Post 5: My Summer at JVS

Although I am only able to intern at JVS for ten short weeks, I have been able to have many invaluable experiences through my work both with clients and career coaches. I have been able to meet with clients and help their job search in concrete ways. Every week, I assisted with the Refugee Services intake, during which we met with new clients and determined their needs in terms of English classes, child care, and job searching efforts. I helped conduct job searches to find the best fit for a specific client. I am able to assist clients in creating their resumes and cover letters and submit job applications, which often lead to job interviews and offers. I work to prepare clients for those job interviews so that they feel more confident about the process.

Additionally, partway through my internship, I was assigned my own child care clients. Since then, I have had the opportunity to understand what it is like to manage your own caseload and clients. I am often assigned my clients as soon as they register for JVS and it is my job to help them locate a child care facility that will allow them to attend classes at JVS and obtain a stable job. I conduct the search, contact the child care providers, and set up appointments for center visits and to obtain vouchers. Also, I meet with my clients to prepare the myriad of forms necessary and inform them of the rules regarding maintaining their voucher.
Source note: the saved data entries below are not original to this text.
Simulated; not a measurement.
{"formula": "YScZr2As4", "space_group": "P2/m", "property": "relaxed structure and formation energy", "method": {"name": "r²SCAN", "program": "dft", "known_error": "On compounds other than oxides and halides in our tests, it missed measured formation enthalpies by 0.06 eV per atom and volumes by 1.6% on average. Its competing phases and elements may have used any of our builds. Put on one zero, their energies agreed within 0.13 meV per atom in nine of ten, but about one magnetic run in fifty ended in another state."}, "notes": ["A learned potential took the relaxation's first steps, and DFT finished it. No distortion of lower symmetry was looked for, except any that an order of spins or orbitals brings, so the crystal may be unstable against one.", "The hull is built from a list of measured and predicted phases of these elements, in the same method. Most of those were relaxed by a learned potential and then loosely by DFT, which in a few left the potential's cell as it was.", "In our tests the cohesive energies of 22 transition metals missed by 0.4 eV per atom on average, and a compound carries its elements' errors in proportion.", "The states at the Fermi level are averaged over about 0.1 eV.", "A label such as Zr1 counts that element's sites, in the structure's order.", "Our list of phases has no other structure of this formula, so none was compared."], "values": {"formation_energy_eV_per_atom": -1.489, "energy_above_hull_meV_per_atom": 32, "cohesive_energy_eV_per_atom": 5.37, "band_gap_eV": 0.0, "states_at_fermi_level_per_eV_per_atom": 0.44, "unenhanced_sommerfeld_coefficient_mJ_per_K2_per_mol_of_atoms": 1.03, "density_g_per_cm3": 6.0, "volume_Å3_per_atom": 21.33, "magnetic_order": "none", "dimensions_of_bonding": 3, "is_polar": false, "nearest_neighbours_Å": {"Zr–As": 2.72, "Sc–As": 2.77, "Y–As": 2.82}, "neighbours": {"Y": "6 As at 2.82 Å [YAs₆ octahedron]", "Sc": "6 As at 2.77 Å [ScAs₆ octahedron]", "Zr1": "6 As at 2.78 Å [ZrAs₆ octahedron]", "Zr2": "6 As at 2.72 Å [ZrAs₆ octahedron]", "As1": "3 Zr (1 at 2.72 and 2 at 2.78 Å), 2 Sc at 2.77 Å and 1 Y at 2.82 Å", "As2": "3 Zr (2 at 2.72 and 1 at 2.78 Å), 1 Sc at 2.77 Å and 2 Y at 2.82 Å"}, "shortest_distances_of_other_pairs_Å": {"Y–Sc": 3.91, "Zr–Zr": 3.91, "Y–Y": 3.91, "Sc–Sc": 3.91, "Y–Zr": 3.93, "Sc–Zr": 3.93}, "lowest_mixture_of_other_formulas": [{"formula": "ZrAs", "space_group": "P6_3/mmc", "share_of_atoms": 0.45, "formation_energy_eV_per_atom": -1.332, "structure_is_from": "the Materials Project"}, {"formula": "Sc5ZrAs6", "space_group": "C2/m", "share_of_atoms": 0.3, "formation_energy_eV_per_atom": -1.56, "structure_is_from": "Alexandria"}, {"formula": "YAs", "space_group": "Fm-3m", "share_of_atoms": 0.25, "formation_energy_eV_per_atom": -1.816, "structure_is_from": "the Materials Project"}], "energy_above_that_mixture_meV_per_atom": 32}, "structure": {"cell": {"a": 6.763, "b": 3.909, "c": 6.839, "beta": 109.32}, "sites": [["Y", "1a", 0, 0, 0], ["Sc", "1e", 0.5, 0.5, 0], ["Zr", "1f", 0, 0.5, 0.5], ["Zr", "1g", 0.5, 0, 0.5], ["As", "2m", 0.2551, 0, 0.7462], ["As", "2n", 0.2592, 0.5, 0.2586]], "relaxed_in": "r²SCAN", "before_relaxation": {"source": "a calculated one from the Alexandria database", "space_group": "P2/m", "cell": {"a": 6.781, "b": 3.912, "c": 6.87, "beta": 109.27}, "sites": [["Y", "1a", 0, 0, 0], ["Sc", "1e", 0.5, 0.5, 0], ["Zr", "1f", 0, 0.5, 0.5], ["Zr", "1g", 0.5, 0, 0.5], ["As", "2m", 0.2557, 0, 0.747], ["As", "2n", 0.2593, 0.5, 0.258]]}}, "notes_on_the_results": {"notes": ["Through its 6 As, Y shares edges with 2 Y, 4 Sc and 6 Zr, and corners with 6 Zr. Through its 6 As, Sc shares edges with 4 Y, 2 Sc and 6 Zr, and corners with 6 Zr. Through its 6 As, Zr1 shares edges with 4 Y, 2 Sc and 6 Zr, and corners with 6 Sc. Through its 6 As, Zr2 shares edges with 2 Y, 4 Sc and 6 Zr, and corners with 6 Y.", "The formation energy is relative to hcp Y (ferromagnetic in r²SCAN, unlike the real metal; the moments lower that metal by about 40 meV per Y atom), hcp Sc (ferromagnetic in r²SCAN, unlike the real metal; the moments lower that metal by about 40 meV per Sc atom), ω-Zr (lower in r²SCAN than its usual form) and black As (not its usual form).", "No lower state came from starting with parallel or opposed spins."]}, "run_times": {"relaxation_and_ground_state": ["The learned potential PET-MAD, first guess at the structure, which DFT may not use (8 atoms): 10 s on 4 vCPUs (AMD EPYC).", "r²SCAN single point, 9 runs (8 atoms): from 10 s (210 k-points, light settings) to 27 s (200 k-points, spin-polarised, light settings) on 4 vCPUs (AMD EPYC), summing to 2.5 min.", "r²SCAN single point, 5 runs: from 8 s (8 atoms, 540 k-points) to 23 s (16 atoms, 120 k-points, spin-polarised, light settings) on 16 vCPUs (AMD EPYC), summing to 84 s.", "r²SCAN relaxation (8 atoms, 240 k-points, 4 steps): 11 s on 16 vCPUs (AMD EPYC).", "r²SCAN single point with band energies (8 atoms, 250 k-points, bands at 366 k-points): 13 s on 16 vCPUs (AMD EPYC).", "Together these used 39 vCPU-minutes."]}}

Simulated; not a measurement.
{"formula": "Rb2CmCl5", "space_group": "Pnma", "property": "relaxed structure and formation energy", "method": {"name": "r²SCAN+rVV10", "program": "dft", "known_error": "On compounds of Pa to Cm in our tests, with or without rVV10, it missed over 50 measured formation enthalpies by 0.07 to 0.08 eV per atom and 147 volumes by 2.2% on average."}, "notes": ["DFT took every step of the relaxation. No distortion of lower symmetry was looked for, except any that an order of spins or orbitals brings, so the crystal may be unstable against one.", "The values with spin–orbit coupling rest on a further run, with no atom moved and the spins started along c. All the others leave it out. With Pa to Cm we haven't tested the coupling's effect on the formation energy against measurement, and it can differ much between functionals and between programs.", "The hull is built from a list of measured and predicted phases of these elements, in the same method. Most of those were relaxed by a learned potential and then loosely by DFT, which in a few left the potential's cell as it was.", "In our tests the cohesive energies of Th to Cm missed by up to 1 eV per atom.", "The density takes Cm's mass number as 247.", "A label such as Cl1 counts that element's sites, in the structure's order.", "The formation energy is relative to bcc Rb, antiferromagnetic distorted double hcp Cm and Cl₂ molecules.", "Our list of phases has no other structure of this formula, so none was compared.", "Nearly all the compounds of Cm from which the hull is built are copies of like elements' compounds, so a missing competing phase is likelier than usual.", "Curium has no stable isotope, so this crystal is radioactive.", "The gap of a halide in r²SCAN+rVV10 is typically 25 to 35% too narrow, by our tests.", "With spin–orbit coupling a gap in r²SCAN+rVV10 is usually too narrow, so it needn't be nearer the real one than the gap without.", "r²SCAN+rVV10 can choose the wrong magnetic order, or give one to a crystal that really has none."], "caution": "Some of these results are doubtful; see the notes after them.", "structure": {"cell": {"a": 12.885, "b": 8.841, "c": 8.08}, "sites": [["Rb", "8d", 0.1701, 0.0082, 0.0651], ["Cm", "4c", 0.0057, 0.25, 0.5735], ["Cl", "4c", 0.0095, 0.25, 0.9139], ["Cl", "4c", 0.1818, 0.25, 0.3868], ["Cl", "4c", 0.2993, 0.25, 0.8487], ["Cl", "8d", 0.0694, 0.5441, 0.6677]], "relaxed_in": "r²SCAN+rVV10", "before_relaxation": {"source": "a guess, made by putting other elements into another crystal's structure, with its cell estimated from like compounds, by learned potentials and a fit to DFT's volumes", "space_group": "Pnma", "cell": {"a": 13.12, "b": 8.879, "c": 8.208}, "sites": [["Rb", "8d", 0.1708, 0.0057, 0.0619], ["Cm", "4c", 0.0043, 0.25, 0.5698], ["Cl", "4c", 0.0133, 0.25, 0.8999], ["Cl", "4c", 0.1759, 0.25, 0.3901], ["Cl", "4c", 0.3057, 0.25, 0.8521], ["Cl", "8d", 0.0679, 0.5422, 0.6604]]}}, "values": {"formation_energy_eV_per_atom": -2.525, "energy_above_hull_meV_per_atom": 0, "cohesive_energy_eV_per_atom": 4.07, "band_gap_eV": 4.14, "gap_is_direct": true, "least_direct_gap_eV": 4.14, "density_g_per_cm3": 4.3, "volume_Å3_per_atom": 28.76, "magnetic_order": "antiferromagnetic", "kind_of_order_is_decided_in_this_method": false, "net_moment_μB_per_formula_unit": 0.0, "formation_energy_with_spin_orbit_eV_per_atom": -2.513, "band_gap_with_spin_orbit_eV": 3.65, "dimensions_of_bonding": 3, "is_polar": false, "nearest_neighbours_Å": {"Cm–Cl": 2.72, "Rb–Cl": 3.22}, "neighbours": {"Rb": "9 Cl at 3.22 to 3.78 Å", "Cm": "7 Cl at 2.72 to 2.84 Å", "Cl1": "1 Cm at 2.75 Å and 4 Rb (2 at 3.22 and 2 at 3.26 Å)", "Cl2": "1 Cm at 2.72 Å and 4 Rb (2 at 3.31 and 2 at 3.37 Å)", "Cl3": "1 Cm at 2.73 Å and 4 Rb (2 at 3.22 and 2 at 3.26 Å)", "Cl4": "2 Cm at 2.83 and 2.84 Å (108° apart) and 3 Rb (1 at 3.47, 1 at 3.49 and 1 at 3.78 Å)"}, "lowest_mixture_of_other_formulas": [{"formula": "Rb3CmCl6", "space_group": "C2/c", "share_of_atoms": 0.75, "formation_energy_eV_per_atom": -2.46, "structure_is_by_analogy": true}, {"formula": "RbCm2Cl7", "space_group": "Pnma", "share_of_atoms": 0.25, "formation_energy_eV_per_atom": -2.578, "structure_is_by_analogy": true}], "energy_above_that_mixture_meV_per_atom": -35}, "notes_on_the_results": {"notes": ["The lowest orders that were compared lie within 1 meV per magnetic atom of each other, so in this method the crystal would order only below about 10 K, if at all, unless other pairs of spins couple more strongly.", "Through its 7 Cl, Cm shares edges with 2 Cm. That count leaves out Rb.", "The relaxed crystal is itself among the listed phases, one built by analogy with a form of Rb₂SmCl₅.", "The magnetic order is undecided, since the lowest states are too close to rank with confidence.", "The band gap is direct, at the zone-boundary point k = (0, 0.5, 0.5). The conduction bands are as low at the zone-boundary point k = (0, 0, 0.5), to within 0.01 eV. Here k is in the reciprocal axes of the conventional cell.", "Its band edges weren't searched for again with spin–orbit coupling, so its gap with that may be too wide."]}, "run_times": {"relaxation_and_ground_state": ["r²SCAN+rVV10 single point, 15 runs (spin-polarised): from 34 s (32 atoms, 18 k-points, light settings) to 3.4 min (32 atoms, 48 k-points) on 16 vCPUs, summing to 20 min.", "r²SCAN+rVV10 relaxation (32 atoms, 12 k-points, spin-polarised, 7 steps): 4.3 min on 16 vCPUs (Intel Xeon).", "r²SCAN+rVV10 single point with band energies, 3 runs (32 atoms, spin-polarised): from 3.3 min (8 k-points, bands at 12 k-points) to 7.0 min (48 k-points, bands at 19 k-points) on 16 vCPUs (Intel Xeon), summing to 16 min.", "r²SCAN+rVV10+SOC single point with band energies (32 atoms, 8 k-points, bands at 12 k-points): 11 min on 16 vCPUs (Intel Xeon).", "Together these used 14 vCPU-hours."]}}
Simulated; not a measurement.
{"molecule": "WO2H", "what": "The cross section and rate for the ionisation of hydridodioxotungsten by electrons, with its polarisability, in the gas", "formula": "HO2W", "about": "Each species is calculated as one molecule in vacuum, in its lowest form found. Molecules are chosen to fill series, and some have never been made.", "series": ["The ions of MO2H, in the gas", "The ions of WO2X, in the gas", "The ions of WOₙH, in the gas", "The ions of WO2Hₙ, in the gas"], "method": {"structure": "The lowest form found of the neutral, a doublet, from starts that the learned potential OrbMol-v2 proposed. It was relaxed in ωB97X-D3(BJ), in PySCF.", "cross_section": "The binary-encounter-Bethe (BEB) model of Kim and Rudd (Phys. Rev. A 50, 3954), a formula with no fitted constant, on the binding and kinetic energies of Hartree–Fock orbitals from PySCF 2.15.1. Those are in def2-TZVP. The highest level is moved to ωB97M-V's vertical ionisation energy, and the others keep Hartree–Fock's, which are often too deep. The rates depend strongly on those levels, so they're rougher than the peak. It's the total over all the ions that a collision gives, but leaves out excitation followed by autoionisation. Atoms beyond Ne have that basis uncontracted, and SBKJC core potentials, after Huo and Kim (Chem. Phys. Lett. 319, 576). Ionisation from those cores is left out. With a transition metal, Hartree–Fock can settle in another electronic state than DFT's, which wasn't tested for here. Where a repeat of such a molecule found another state, the peak moved by up to 14%.", "dipole_and_polarisability": "ωB97M-V without its VV10 term, in PySCF, with all electrons in x2c-TZVPPall and diffuse functions. The polarisability is the electronic part alone, from the dipole in small static fields."}, "checks_against_measurements": ["On 1 measured peak cross section of a transition metal's compound, BEB is off by 0.30 Å² (2.0%), but that is too few to judge.", "The rates, and the cross sections away from the peak, aren't checked.", "On 16 measured polarisabilities (of hydrides, halides, three metallocenes and OsO4), ωB97M-V is off by a mean of 0.31 Å³ (3.6%), which passes the limit of 6% that was set beforehand, as do its trends. It had no case like this one, so this counts as unchecked."], "vertical_ionisation_energy_eV": {"ωB97M-V": 9.58, "PBE0-D3(BJ)": 9.56, "r²SCAN-D4": 9.54, "B2GP-PLYP-D3(BJ)": 9.23, "CCSD(T)": 9.3}, "Hartree–Fock_orbitals_[binding_eV,kinetic_eV,electrons]": [[10.8, 40.0, 1, "moved to the ionisation energy"], [12.9, 60.6, 1], [13.3, 36.9, 1], [13.5, 63.4, 1], [13.6, 34.4, 1], [14.2, 49.4, 1], [14.6, 49.0, 1], [14.8, 61.6, 1], [15.1, 41.8, 2], [15.2, 54.0, 1], [16.1, 62.7, 2], [16.6, 55.5, 2], [33.7, 81.0, 2], [34.4, 82.7, 2], [55.1, 51.2, 1], [57.0, 49.6, 3], [57.9, 49.2, 2], [97.1, 36.7, 2], [560.3, 794.6, 4]], "BEB_cross_section_Å²": {"10 eV": 0.0259, "12 eV": 0.157, "15 eV": 0.544, "20 eV": 2.08, "30 eV": 4.35, "50 eV": 6.33, "70 eV": 6.96, "100 eV": 7.06, "200 eV": 5.99, "500 eV": 3.72, "1000 eV": 2.31}, "its_peak": {"eV": 88, "Å²": 7.09}, "BEB_rate_coefficient_for_Maxwellian_electrons_m³_per_s": {"kT = 2 eV": {"value": 1e-16, "with_the_methods'_highest_and_lowest_ionisation_energies": [1e-16, 1.2e-16]}, "kT = 3 eV": {"value": 9.6e-16, "with_the_methods'_highest_and_lowest_ionisation_energies": [9.6e-16, 1e-15]}, "kT = 5 eV": {"value": 7.2e-15, "with_the_methods'_highest_and_lowest_ionisation_energies": [7.2e-15, 7.5e-15]}, "kT = 10 eV": {"value": 4.2e-14, "with_the_methods'_highest_and_lowest_ionisation_energies": [4.2e-14, 4.3e-14]}}, "in_ωB97M-V": {"dipole_moment_D": 3.56, "mean_polarisability_Å³": 6.97}, "atoms_in_ωB97X-D3(BJ)_Å": "W 0.000 0.000 0.000; O 1.678 -0.112 -0.203; O -0.662 1.139 -1.064; H -0.736 -1.552 -0.260", "run_times": ["ωB97X-D3(BJ) relaxations of a neutral species, with its vibrations, and its single points in four functionals and with spin–orbit coupling, and its ions at that structure, its Hartree–Fock orbitals and its dipole in small fields, in PySCF (4 atoms): 389 s on 4 vCPUs (AMD EPYC)."]}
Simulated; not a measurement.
{"property": "how strain changes a point defect's energies", "host": "fluorite-type CoSi2", "formula": "CoSi2", "defect": "vanadium on a site of Co", "symbol": "V_Co", "method": "Plane-wave PAW DFT, in a supercell of 96 sites with 6×6×6 k-points, Methfessel–Paxton smearing of 0.2 eV and the defect's own symmetry, at 0 K and without vibrations, dispersion or spin–orbit coupling. It started on that site and was rattled and relaxed, and no other site was searched. PBEsol relaxed the atoms to 0.005 eV/Å without strain, and to 0.01 at each strain of the series. r²SCAN and RPBE each moved the atoms again, without strain. Each method has its own lattice and elastic constants, and its cutoff's middle is 390 eV in PBEsol, 570 eV in r²SCAN and 390 eV in RPBE. Each relaxed cell was searched for lower electronic states of that symmetry. A strained one starts from the unstrained structure and magnetic order, so another form may come lower under strain. Dipoles come from the stress less the perfect supercell's, averaged over the defect's own symmetry.", "known_error": "On about 4×4×4 k-points the main method (PBEsol, or RPBE in Fe, Co and Ni) missed 63 measured volumes of solutes and vacancies in elemental metals by just over 25% of their mean size on average, with every clear sign right, which narrowly fails a mark that was set beforehand. It was worst in iron and for both vacancies that were checked, whose contractions came out about twice the measured ones. No compound was checked. The series' departures from straight lines depend on the k-mesh, and are unsure.", "definitions": "Strain and stress are positive in tension. The conventional cell's a lies along x and its b in the plane of x and y, and tensors are listed as xx, yy, zz, yz, xz and xy. The elastic dipole is minus the formation energy's slope in the strain, with the atoms' chemical potentials fixed. The relaxation volume is that energy's slope in the pressure, where 1 Å³ is 6.24 meV/GPa. It's the crystal's change of volume at a fixed number of sites. Under biaxial strain the crystal is a film on the named plane with a free face, and under uniaxial stress a bar along the named direction with free sides, both by linear elasticity. Slopes are for the printed orientation under each equivalent plane or direction. The series takes at each sign the one that lowers the energy most, as if the defect could turn.", "notes": ["In PBEsol a first series tipped the defect into a form that is 0.27 eV lower even without strain, and all its values are for that form."], "host_crystal": {"space_group": "Fm-3m", "a_b_c_Å": {"PBEsol": [5.312, 5.312, 5.312], "r²SCAN": [5.315, 5.315, 5.315], "RPBE": [5.391, 5.391, 5.391]}, "volume_per_atom_Å3": {"PBEsol": 12.49, "r²SCAN": 12.51, "RPBE": 13.05}, "bulk_modulus_GPa": {"PBEsol": 194, "r²SCAN": 197, "RPBE": 171}, "elastic_constants_in_PBEsol_GPa": {"C11": 263, "C12": 160, "C44": 96}}, "structure_in_PBEsol": {"point_group_within_0.04_Å": "4mm", "in_words": "One V has 4 Si at 2.32 Å, and lies 0.78 Å from a site of Co, which in the perfect crystal has 8 neighbours at a mean 2.30 Å. The host's other largest moves are Si by 0.37 Å, Si by 0.37 Å, Si by 0.37 Å and Si by 0.37 Å.", "nearest_atoms_Å": ["V 0.00 0.00 0.00", "Si -1.59 -1.59 -0.61", "Si 1.59 1.59 -0.61", "Si -1.59 1.59 -0.61", "Si 1.59 -1.59 -0.61"]}, "Bader_charges_and_volumes_in_PBEsol": "V +0.56 e and 11.2 Å³; the perfect host's Co -1.17 e and 13.5 Å³; the perfect host's Si +0.58 e and 12.0 Å³", "elastic_dipole_eV": {"PBEsol": [12.9, 12.9, -0.7, 0.0, 0.0, 0.0], "r²SCAN": [13.7, 13.7, -0.4, 0.0, 0.0, 0.0], "RPBE": [12.1, 12.1, 0.0, 0.0, 0.0, 0.0]}, "relaxation_volume_Å3": {"PBEsol": 6.9, "r²SCAN": 7.3, "RPBE": 7.5}, "slopes_of_the_formation_energy": {"meV_per_%_of_biaxial_strain": {"(0 0 1)": {"PBEsol": -267, "r²SCAN": -279, "RPBE": -242}, "(0 1 0), (1 0 0)": {"PBEsol": 36, "r²SCAN": 32, "RPBE": 30}}, "meV_per_%_of_strain_under_uniaxial_stress": {"[1 0 0], [0 1 0]": {"PBEsol": -83, "r²SCAN": -87, "RPBE": -74}, "[0 0 1]": {"PBEsol": 105, "r²SCAN": 107, "RPBE": 93}}}, "agreement_of_the_methods": "Each of the defect's volumes and slopes has 3 methods. Of the 5 that aren't close to zero, they agree on every sign, and their range is a median 13% of the largest size.", "series_in_PBEsol": {"hydrostatic_pressure": {"volume_change_%": [-1.5, 0.0, 1.5], "pressure_GPa": [3.02, 0.0, -2.81], "defect": {"change_in_formation_energy_meV": [126, 0, -125], "mean_distance_from_V_to_its_4_nearest_Si_Å": [2.311, 2.323, 2.336]}}, "biaxial_strain_on_(0 0 1)_unless_another_is_named": {"strain_%": [-2.0, -1.0, 0.0, 1.0, 2.0], "stress_GPa": [-4.57, -2.27, 0.0, 2.28, 4.63], "volume_change_per_unit_strain": 0.78, "defect": {"plane": ["(0 1 0)", "(0 1 0)", null, "(0 0 1)", "(0 0 1)"], "change_in_formation_energy_meV": [-80, -38, 0, -258, -501], "mean_distance_from_V_to_its_4_nearest_Si_Å": [2.32, 2.321, 2.323, 2.336, 2.351]}}, "uniaxial_stress_along_[1 0 0]_unless_another_is_named": {"strain_%": [-1.0, 0.0, 1.0], "stress_GPa": [-1.47, 0.0, 1.36], "volume_change_per_unit_strain": 0.24, "defect": {"direction": ["[0 0 1]", null, "[1 0 0]"], "change_in_formation_energy_meV": [-105, 0, -82], "mean_distance_from_V_to_its_4_nearest_Si_Å": [2.325, 2.323, 2.328]}}}, "run_times": ["PBEsol relaxation, in the DFT code (96 atoms): 62 s on 32 vCPUs (Intel Xeon).", "PBEsol relaxation and search for lower states of the perfect supercell, in the DFT code (96 atoms): 55 s on 16 vCPUs (AMD EPYC).", "PBEsol relaxation and search for lower states, in the DFT code, 2 runs (96 atoms): 214 to 234 s each on 32 vCPUs (AMD EPYC, Intel Xeon).", "PBEsol relaxations and searches for lower states under strain of the perfect supercell, in the DFT code, 5 runs (96 atoms): 101 to 382 s each on 16 vCPUs (AMD EPYC).", "PBEsol relaxations and searches for lower states under strain, in the DFT code, 6 runs (96 atoms): 405 to 1,719 s each on 32 vCPUs (AMD EPYC, Intel Xeon).", "r²SCAN relaxation and search for lower states of the perfect supercell, in the DFT code (96 atoms): 144 s on 16 vCPUs (AMD EPYC).", "r²SCAN relaxation and search for lower states, in the DFT code (96 atoms): 1,440 s on 32 vCPUs (Intel Xeon).", "RPBE relaxation and search for lower states of the perfect supercell, in the DFT code (96 atoms): 84 s on 16 vCPUs (AMD EPYC).", "RPBE relaxation and search for lower states, in the DFT code (96 atoms): 263 s on 32 vCPUs (Intel Xeon)."]}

One of my goals going into my internship at JVS was to learn more about how nonprofits actually work, and their successes and the challenges. I saw firsthand how important the services provided at nonprofits like JVS are to those who we are trying to serve. When approaching social justice issues, in class or out, it is easy to be overwhelmed by the size of a given challenge that may appear insurmountable. It seems that issues such as the immigration crisis, poverty, or hunger are so daunting that you don’t even know where to start.

At JVS, I have learned that often it is the small actions that matter. Instead of focusing on changing laws or popular opinion, which seem like near-impossible tasks, JVS focuses on making positive change in the lives of individuals those laws and popular opinion are affecting. We work with individual clients to give them the skills and support they need to establish themselves in a new place. We offer classes to help our clients better their English skills along with certain subject-related skills. We coach them one-on-one to help them locate, apply for, and secure a job to help them provide for themselves. We assist them with searching for and obtaining child care that will allow them to pursue their career. We help one client at a time to establish meaningful lives in the United States after having to leave their home country. Although progress may seem slow, JVS serves roughly 17,000 people a year. This experience has taught me that no matter how small the action, your social justice work is meaningful. At the time it seems as though you have only made a small difference in one person’s life, but over time you realize that these small actions are what make up a movement.